Cleveland Federal Reserve Bank President Beth Hammack told The Associated Press during an interview that she generally favors maintaining the Fed’s key interest rate at current levels “for quite some time.”

Hammack explained the central bank faces challenging scenarios in both directions. She noted the Fed might need to lower rates if elevated gasoline costs trigger economic slowdown and job losses. However, persistent price increases could necessitate rate increases.

“I can foresee scenarios where we would need to reduce rates … if the labor market deteriorates significantly,” Hammack stated. “Or I could see where we might need to raise rates if inflation stays persistently above our target.”

These remarks indicate mounting worry among certain Fed officials that price pressures, which were already elevated before the Iran conflict began, might require rate increases to control. Such action would represent a dramatic reversal from late 2024, when the central bank reduced its primary rate three times.

Additional Fed leaders have recently suggested rate increases remain possible, including Chicago Fed President Austan Goolsbee. Meeting minutes from the Fed’s late January session revealed several of the 19 rate-setting committee members favored modifying their post-meeting statement to acknowledge potential “upward adjustments” to rates.

Any rate increase would likely trigger strong criticism from President Donald Trump, who has repeatedly attacked the Fed for not cutting rates more aggressively. Trump has advocated reducing the central bank’s benchmark rate to 1%, compared to its current level near 3.6%.

Two inflation reports are scheduled for release this week, though only one will likely capture the effects of gasoline price increases since the Iran war started February 28. According to AAA, gas prices reached $4.12 per gallon nationally on Monday, representing an 80-cent increase from one month ago.

Friday’s March inflation data will provide initial insight into how higher fuel and energy costs affected consumer prices. Economic forecasters predict annual inflation will worsen substantially, climbing to 3.1% from February’s 2.4%, based on FactSet polling. Monthly price increases are expected to reach 0.8% from February to March, marking the largest jump in nearly four years.

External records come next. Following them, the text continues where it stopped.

Co 2.685 5.163 7.205
Co 16.184 5.202 7.176
Co 24.104 8.946 7.205
Co 26.58 8.887 7.188
Co 21.639 9.041 7.229
Co 36.488 9.019 7.225
Co 21.736 13.16 7.199
Co 19.297 13.3 7.245
Co 23.828 0.813 7.305
Co 21.228 0.921 7.288
Co 0.264 1.021 7.273
Co 18.617 1.054 7.266
Co 38.945 9.135 7.252
Co 19.189 9.169 7.262
Co 2.234 9.27 7.291
Co 16.754 9.314 7.314
Co 2.138 13.397 7.276
Co 16.854 13.429 7.289
Co 4.591 13.5 7.315
Co 14.402 13.522 7.328
Co 7.047 13.562 7.345
Co 19.474 17.422 7.259
Co 17.001 17.535 7.285
Co 4.494 17.596 7.293
Co 14.507 17.618 7.297
Co 6.996 17.656 7.302
Co 9.501 17.681 7.305
Co 12.005 17.668 7.304
Co 19.834 21.465 7.33
Co 17.234 21.588 7.296
Co 4.356 21.658 7.278
Co 6.929 21.723 7.268
Co 12.077 21.736 7.267
Co 14.652 21.68 7.276
Co 9.502 21.751 7.265
Co 4.665 9.403 7.354
Co 14.325 9.43 7.389
Co 7.091 9.461 7.426
Co 11.908 9.45 7.449
Co 9.499 13.581 7.356
Co 11.949 13.57 7.351
Co 9.501 9.449 7.464
Co 6.773 3.299 7.794
Co 9.428 3.296 7.756
Co 12.088 3.293 7.769
Co 14.736 3.26 7.823
Co 19.995 3.001 7.927
Co 38.051 2.971 7.944
Co 1.503 3.099 7.906
Co 17.375 3.14 7.881
Co 4.133 3.23 7.853
Co 27.798 6.824 7.944
Co 30.302 6.821 7.944
Co 25.295 6.865 7.948
Co 32.807 6.855 7.948
Co 22.936 11.042 7.948
Co 5.605 23.722 7.937
Co 13.402 23.739 7.93
Co 15.998 23.662 7.947
Co 8.2 23.768 7.922
Co 10.802 23.773 7.919
Co 25.169 2.801 7.975
Co 22.59 2.884 7.958
Co 22.799 6.94 7.959
Co 35.308 6.923 7.958
Co 20.319 7.046 7.98
Co 37.798 7.02 7.973
Co 1.109 7.141 8.003
Co 17.873 7.18 8.028
Co 20.49 11.164 7.992
Co 0.939 11.266 8.022
Co 18.051 11.304 8.037
Co 20.598 15.294 7.975
Co 18.152 15.428 8.011
Co 3.305 15.506 8.03
Co 15.69 15.532 8.037
Co 5.779 15.585 8.049
Co 21.01 19.397 8.035
Relaxed surfaces of FeMgTa4O12 (Cmmm)

Miller indices refer to the conventional cell with roughly a = 6.7 Å, b = 6.7 Å, c = 9.2 Å. A slab's termination, or an adsorbate's site, needn't be the most stable one. Unless it was free, the lattice is the bulk crystal's, which may come from another functional.

A (100) slab with OH added as an adsorbate (Fe6HMg6O73Ta24, net moment 0.6 μB), relaxed in r2SCAN with the first 36 atoms held:
110
Lattice="11.3832 0 0 -3.3836 10.8687 0 0 0 24.2807" pbc="T T F"
O 11.379 0 6.292
O 8.955 1.708 6.257
O 6.42 3.727 6.258
O 3.996 5.435 6.292
O 1.571 7.142 6.258
O -0.963 9.162 6.257
O 2.534 0.759 7.384
Ta 10.108 0.94 7.393
O 6.413 0.992 7.387
O -0.152 2.662 7.372
Mg 7.688 2.717 7.396
O 4.144 2.772 7.374
O 8.962 4.443 7.387
Ta 5.267 4.495 7.393
O 1.457 4.676 7.383
O 6.534 6.193 7.384
O -0.97 6.426 7.387
Ta 2.724 6.375 7.393
O 3.848 8.097 7.374
Mg 0.304 8.152 7.395
O 8.145 8.206 7.372
Ta -2.116 9.929 7.393
O 1.579 9.877 7.387
O 5.457 10.11 7.382
Fe 1.996 2.718 7.511
Fe 5.998 8.153 7.511
Ta 4.439 0.905 7.705
Ta -0.447 4.529 7.705
Ta 8.439 6.339 7.705
Ta 3.553 9.964 7.705
O 11.38 -0.001 8.882
O 9 1.719 8.923
O 6.375 3.716 8.924
O 3.995 5.433 8.882
O 1.617 7.153 8.924
O -1.008 9.149 8.923
O 4.434 0.911 9.547
O -0.445 4.52 9.547
O 8.427 6.349 9.546
O 3.561 9.95 9.545
O 1.994 2.715 9.607
O 5.992 8.147 9.613
Fe 11.381 0 10.888
O 2.206 0.181 10.891
O 6.925 1.682 10.878
Ta 3.185 1.84 10.891
Ta 8.919 1.804 10.889
O -0.49 2.163 10.875
O 4.481 3.269 10.868
Ta 0.805 3.593 10.891
Ta 6.458 3.624 10.886
O 8.45 3.749 10.887
O 1.785 5.251 10.884
Fe 3.99 5.429 10.886
Mg 9.684 5.435 10.878
O 6.2 5.614 10.903
O -0.461 7.117 10.876
Ta 1.536 7.247 10.887
Ta 7.173 7.28 10.917
O 3.508 7.596 10.891
O 8.478 8.706 10.88
Ta 4.816 9.02 10.916
Ta -0.933 9.054 10.888
O 1.067 9.185 10.884
O 5.793 10.684 10.892
Mg 2.306 10.866 10.878
O 4.449 0.925 12.221
O 1.996 2.718 12.171
O -0.455 4.511 12.222
O 8.456 6.351 12.216
O 5.996 8.152 12.18
O 3.548 9.969 12.216
O 9.021 1.742 12.846
O 6.344 3.669 12.846
O 1.614 7.173 12.846
O -1.023 9.115 12.845
O 0.011 0.013 12.879
O 3.966 5.4 12.876
Ta 4.459 0.91 14.068
Ta -0.47 4.519 14.068
Ta 8.433 6.364 14.061
Ta 3.562 9.942 14.06
Fe 1.986 2.703 14.268
O 6.549 6.109 14.334
O 3.897 8.078 14.326
O 2.586 0.658 14.396
Ta 10.113 0.924 14.377
O 6.42 0.987 14.395
O -0.053 2.647 14.382
Mg 7.686 2.717 14.395
O 4.033 2.782 14.393
O 8.951 4.446 14.39
Ta 5.255 4.493 14.365
O 1.406 4.762 14.406
O -0.972 6.422 14.375
Ta 2.703 6.366 14.373
Mg 0.305 8.149 14.376
O 8.069 8.22 14.371
Ta -2.106 9.924 14.384
O 1.581 9.876 14.37
O 5.446 10.166 14.378
Fe 5.983 8.134 14.715
O 0.008 0.002 15.474
O 9.018 1.776 15.508
O 6.35 3.661 15.511
O 4.01 5.466 15.472
O 1.624 7.215 15.519
O -1.01 9.081 15.517
O 5.914 8.038 16.509
H 5.388 7.347 16.927

A (100) slab with O added as an adsorbate (Fe6Mg6O73Ta24, net moment 0.5 μB), relaxed in r2SCAN with the first 36 atoms held:
109
Lattice="11.3832 0 0 -3.3836 10.8687 0 0 0 24.2807" pbc="T T F"
O 11.379 0 6.292
O 8.955 1.708 6.257
O 6.42 3.727 6.258
O 3.996 5.435 6.292
O 1.571 7.142 6.258
O -0.963 9.162 6.257
O 2.534 0.759 7.384
Ta 10.108 0.94 7.393
O 6.413 0.992 7.387
O -0.152 2.662 7.372
Mg 7.688 2.717 7.396
O 4.144 2.772 7.374
O 8.962 4.443 7.387
Ta 5.267 4.495 7.393
O 1.457 4.676 7.383
O 6.534 6.193 7.384
O -0.97 6.426 7.387
Ta 2.724 6.375 7.393
O 3.848 8.097 7.374
Mg 0.304 8.152 7.395
O 8.145 8.206 7.372
Ta -2.116 9.929 7.393
O 1.579 9.877 7.387
O 5.457 10.11 7.382
Fe 1.996 2.718 7.511
Fe 5.998 8.153 7.511
Ta 4.439 0.905 7.705
Ta -0.447 4.529 7.705
Ta 8.439 6.339 7.705
Ta 3.553 9.964 7.705
O 11.38 -0.001 8.882
O 9 1.719 8.923
O 6.375 3.716 8.924
O 3.995 5.433 8.882
O 1.617 7.153 8.924
O -1.008 9.149 8.923
O 4.437 0.913 9.546
O -0.444 4.522 9.546
O 8.423 6.355 9.548
O 3.568 9.947 9.548
O 1.996 2.717 9.606
O 5.995 8.151 9.637
Fe 0 0.005 10.886
Mg 5.689 -0.001 10.876
O 2.201 0.185 10.878
O 6.927 1.681 10.876
Ta 3.188 1.843 10.89
Ta 8.919 1.808 10.89
O -0.485 2.157 10.863
O 4.478 3.278 10.862
Ta 0.806 3.593 10.891
Ta 6.461 3.623 10.89
O 8.45 3.752 10.875
O 1.793 5.25 10.878
Fe 3.991 5.43 10.886
Mg 9.688 5.436 10.876
O 6.197 5.617 10.903
O -0.462 7.118 10.874
Ta 1.531 7.245 10.89
Ta 7.182 7.278 10.926
O 3.512 7.591 10.889
O 8.479 8.71 10.89
Ta 4.808 9.023 10.927
Ta -0.925 9.06 10.89
O 1.07 9.185 10.873
O 5.794 10.685 10.903
O 4.448 0.925 12.214
O 1.997 2.718 12.169
O -0.455 4.51 12.214
O 8.46 6.339 12.213
O 5.994 8.149 12.215
O 3.532 9.964 12.213
O 9.033 1.775 12.839
O 6.343 3.659 12.838
O 1.609 7.17 12.837
O -1 9.134 12.838
O 0.021 0.027 12.864
O 3.973 5.409 12.863
Ta 4.463 0.915 14.063
Ta -0.47 4.52 14.063
Ta 8.434 6.367 14.062
Ta 3.559 9.938 14.062

S -4.984 -3.649 -8.544
S -5.019 4.355 -8.534
S -5.968 7.709 -8.193
S -3.321 -6.445 -8.144
S -10.1 -1.485 -8.138
S -3.53 1.467 -8.137
S -10.02 6.469 -8.103
S -6.972 -3.885 -7.993
S -0.422 3.799 -7.954
S -7.017 4.248 -7.971
S -12.829 -7.798 -7.861
S -0.421 -4.237 -7.936
S -6.324 -0.243 -7.925
S -12.915 0.239 -7.91
S -7.529 -7.116 -7.567
S -1.225 -1.098 -7.351
S -7.811 1.102 -7.39
S -1.221 6.958 -7.357
S -10.467 -3.458 -7.186
S -3.913 3.437 -7.157
S -10.462 4.491 -7.21
S -3.874 -4.539 -7.149
S -11.271 -0.102 -6.838
S -4.692 0.101 -6.834
O -8.95 -1.537 -5.5
O -2.365 1.561 -5.464
S -5.317 -2.604 -4.925
S -11.927 2.667 -4.884
S -8.115 -4.356 -4.634
S -1.58 4.445 -4.63
S -8.23 3.598 -4.54
S -1.904 -3.469 -4.447
S -9.649 -1.501 -4.198
S -3.059 1.552 -4.158
S -0.246 -0.143 -3.977
S -6.832 0.205 -4.043
S -6.211 3.734 -4.043
S -13.078 -3.51 -3.876
S -5.317 -1.118 -3.523
S -11.928 1.202 -3.462
S -8.44 -0.151 -2.922
S -1.854 0.203 -2.862
O -10.732 -1.503 -1.485

One interstitial Co atom (CoO8S64, charge +3), loosely relaxed in r2SCAN+rVV10:
73
Lattice="0 8.0104 -7.9094 0 -8.0104 -7.9094 -13.1763 0 0" pbc="T T T"
S -11.312 -0.072 -14.794
S -4.645 0.084 -14.559
O -8.871 -1.47 -13.38
Co -5.471 1.859 -13.361
O -2.59 1.456 -13.253
S -12.28 2.556 -12.851
S -5.13 -2.691 -12.59
S -3.602 1.691 -12.173
S -9.498 -1.315 -12.058
S -6.576 0.12 -12.123
S -6.342 3.545 -12.142
S -12.695 -3.767 -11.905
S -0.191 -0.251 -11.417
S -11.912 1.225 -11.36
S -5.106 -1.121 -11.291
S -3.08 3.572 -11.229
S -2.589 -4.688 -11.143
S -9.343 4.383 -11.14
S -9.132 -3.232 -11.013
S -8.195 0.233 -10.974
S -1.613 0.244 -10.067
O -10.511 -1.34 -9.366
O -4.574 1.694 -9.369
O -10.724 6.453 -9.412
S -1.192 -2.641 -9.099
S -1.244 5.392 -8.835
S -7.841 2.685 -8.734
S -7.903 -5.572 -8.646
S -11.565 -4.254 -8.499
S -11.582 3.671 -8.519
S -5.145 -3.858 -8.412
S -5.061 4.515 -8.41
S -1.155 -0.68 -8.241
S -3.719 1.584 -8.173
S -3.396 -6.635 -8.061
S -12.395 0.53 -8.07
S -10.077 6.533 -8.082
S -12.935 -7.798 -8.007
S -9.854 -1.431 -8.049
S -0.425 3.739 -7.984
S -0.385 -3.995 -7.879
S -7.119 -3.832 -7.923
S -6.433 -0.183 -7.888
S -7.074 4.357 -7.869
S -6.268 7.678 -7.796
S -1.234 6.88 -7.418
S -7.873 1.202 -7.321
S -7.591 -6.905 -7.092
S -10.448 -3.374 -7.119
S -3.973 3.508 -7.08
S -10.523 4.587 -7.103
S -4.223 -4.838 -6.841
S -4.779 0.154 -6.835
S -11.2 -0.161 -6.723
O -2.362 1.454 -5.568
O -8.956 -1.536 -5.372
S -5.558 -2.714 -5.092
S -11.781 2.605 -4.789
S -8.429 -4.515 -4.732
S -1.837 -3.583 -4.672
S -1.503 4.289 -4.605
S -8.076 3.753 -4.455
S -3.008 1.371 -4.242
S -9.655 -1.536 -4.069
S -0.127 -0.243 -4.056
S -13.072 -3.784 -4.031
S -6.798 0.038 -3.89
S -6.107 3.752 -3.801
S -5.333 -1.419 -3.56
S -11.867 1.103 -3.399
S -1.812 -0.017 -3.019
S -8.356 -0.348 -2.72
O -4.134 1.348 -1.413

One interstitial Co atom (CoO8S64, charge +1, atomic moments summing to 1.9 μB), loosely relaxed in r2SCAN+rVV10:
73
Lattice="0 8.0104 -7.9094 0 -8.0104 -7.9094 -13.1763 0 0" pbc="T T T"
S -4.644 -0.007 -14.872
S -11.272 -0.164 -14.681
O -2.058 1.822 -13.373
O -8.988 -1.559 -13.344
S -5.366 -2.605 -12.773
S -11.741 2.616 -12.743
S -3.001 1.597 -12.208
S -9.679 -1.518 -12.037
S -6.15 3.738 -11.972
S -6.863 0.201 -11.881
S -12.762 -3.733 -11.841
S -0.217 -0.152 -11.845
S -5.363 -1.13 -11.353
S -11.926 1.15 -11.242
S -2.688 -4.554 -11.078
S -9.266 -3.486 -11.079
S -2.78 3.535 -11.102
S -9.195 4.565 -11.039
S -8.486 -0.127 -10.776
S -1.885 0.253 -10.838
O -4.158 1.551 -9.465

Pt 2.082 6.264 6.51
Pt 4.867 6.266 6.512
Pt 7.652 6.264 6.51
Pt 0.688 4.005 7.174
Pt 3.474 4.005 7.181
Pt 6.26 4.005 7.181
Pt 2.083 1.686 7.956
Pt 4.867 1.685 7.964
Pt 7.651 1.686 7.956
Pt 0.688 7.679 8.568
Pt 3.476 7.683 8.586
Pt 6.258 7.683 8.586
Pt 2.082 5.352 9.152
Pt 4.867 5.353 9.155
Pt 7.652 5.352 9.152
Pt 0.688 3.069 9.886
Pt 3.477 3.071 9.901
Pt 6.257 3.071 9.901
Pt 2.072 0.746 10.536
Pt 7.662 0.746 10.536
Pt 4.867 0.754 10.559
Pt 3.476 6.749 11.144
Pt 6.258 6.749 11.144
Pt 0.688 6.755 11.132
Pt 2.082 4.45 11.821
Pt 7.652 4.45 11.821
Pt 4.867 4.435 11.858
Pt 0.688 2.176 12.548
Pt 3.468 2.15 12.538
Pt 6.266 2.15 12.538
Pt 2.064 -0.157 13.099
Pt 4.867 -0.178 13.109
Pt 7.669 -0.157 13.099
Pt 0.688 5.827 13.746
Pt 3.465 5.849 13.754
Pt 6.269 5.849 13.754
Pt 2.073 3.531 14.541
Pt 7.661 3.531 14.541
Pb 4.867 3.465 14.753
Pt 3.431 1.174 15.183
Pt 6.303 1.174 15.183
Pt 0.688 1.277 15.209
Pt 2.041 7.267 15.699
Pt 4.867 7.27 15.711
Pt 7.693 7.267 15.699
Pt 0.688 4.98 16.393
Pt 3.424 5.083 16.438
Pt 6.309 5.083 16.438
Pt 2.081 0.79 17.53
Pt 4.867 0.794 17.528
Pt 7.653 0.79 17.53
Pt 0.688 3.08 18.18
Pt 3.476 3.092 18.177
Pt 6.258 3.092 18.177
Pt 2.067 5.405 18.743
Pt 4.867 5.413 18.724
Pt 7.667 5.405 18.743
Pt 3.472 -0.669 19.347
Pt 6.262 -0.669 19.347
Pt 0.688 -0.664 19.355
Pt 2.084 1.642 20.137
Pt 4.867 1.644 20.134
Pt 7.65 1.642 20.137
Pt 0.688 4.028 20.781
Pt 3.476 4.037 20.771
Pt 6.258 4.037 20.771
Pt 2.081 6.387 21.349
Pt 4.867 6.388 21.343
Pt 7.653 6.387 21.349

A periodic bicrystal of Pt with high-angle grain boundaries, with one Pb atom (PbPt95), relaxed in r2SCAN:
96
Lattice="8.3576 0 0 0 8.3576 0 0 -0.8358 21.7002" pbc="T T T"
Pt 0.685 1.085 0.383
Pt 3.474 1.072 0.363
Pt 6.264 1.085 0.383
Pt 2.087 3.41 1.003
Pt 4.861 3.41 1.003
Pt 7.653 3.412 0.974
Pt 0.674 5.789 1.576
Pt 3.474 5.807 1.58
Pt 6.274 5.789 1.576
Pt 2.044 8.072 2.32
Pt 4.904 8.072 2.32
Pt 7.653 8.148 2.363
Pt 0.678 2.072 3.059
Pt 6.27 2.072 3.059
Pb 3.474 1.885 3.181
Pt 2.077 4.444 3.565
Pt 4.871 4.444 3.565
Pt 7.653 4.418 3.562
Pt 0.67 6.739 4.207
Pt 3.474 6.717 4.203
Pt 6.279 6.739 4.207
Pt 2.043 2.582 5.432
Pt 4.905 2.582 5.432
Pt 7.653 2.567 5.394
Pt 0.686 0.267 6.026
Pt 3.474 0.263 6.035
Pt 6.262 0.267 6.026
Pt 2.083 6.296 6.523
Pt 4.865 6.296 6.523
Pt 7.653 6.309 6.534
Pt 3.474 4.043 7.207
Pt 0.675 4.063 7.215
Pt 6.273 4.063 7.215
Pt 2.083 1.72 7.995
Pt 4.865 1.72 7.995
Pt 7.653 1.725 7.985
Pt 0.69 7.724 8.613
Pt 3.474 7.716 8.619
Pt 6.258 7.724 8.613
Pt 2.081 5.39 9.179
Pt 4.867 5.39 9.179
Pt 7.653 5.401 9.193
Pt 0.687 3.101 9.917
Pt 3.474 3.099 9.919
Pt 6.261 3.101 9.917
Pt 2.081 0.782 10.59
Pt 4.867 0.782 10.59
Pt 7.653 0.785 10.589
Pt 0.69 6.783 11.169
Pt 3.474 6.776 11.169
Pt 6.258 6.783 11.169
Pt 2.081 4.465 11.841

The Commerce Department will release the Fed’s preferred inflation measurement for February on Thursday, though this data won’t include any Iran conflict impacts.

Hammack revealed Cleveland Fed projections suggest inflation could hit 3.5% in April, which would mark the highest level since 2024. Price increases previously peaked at 9.1% in June 2022 before gradually declining.

“Inflation has been running above our target for more than five years now,” Hammack observed, noting further increases would mean prices are “moving in the wrong direction, away from our 2% objective.”

Congressional mandate requires the Federal Reserve to pursue both low inflation and maximum employment, and rising fuel costs could jeopardize both objectives, explaining why officials like Hammack stress the “two-sided risks” facing the central bank.

Higher gasoline prices may prompt consumers to reduce spending in other economic areas, Hammack explained, potentially causing weaker growth and job losses that would require Fed response through rate reductions.

The war’s economic impact depends on its duration and how long it elevates fuel and other costs, Hammack said. Now in its sixth week, the conflict has already exceeded her expectations when the Fed last convened March 17-18.

Rising gas prices from the Iran war represent “the No. 1 thing” Hammack hears about from residents in her district, which encompasses Ohio and portions of Pennsylvania, West Virginia, and Kentucky.

“We know that causes a lot of pain personally, as it eats up a bigger and bigger share of people’s paychecks. So it’s important for us to stay focused on it,” she concluded.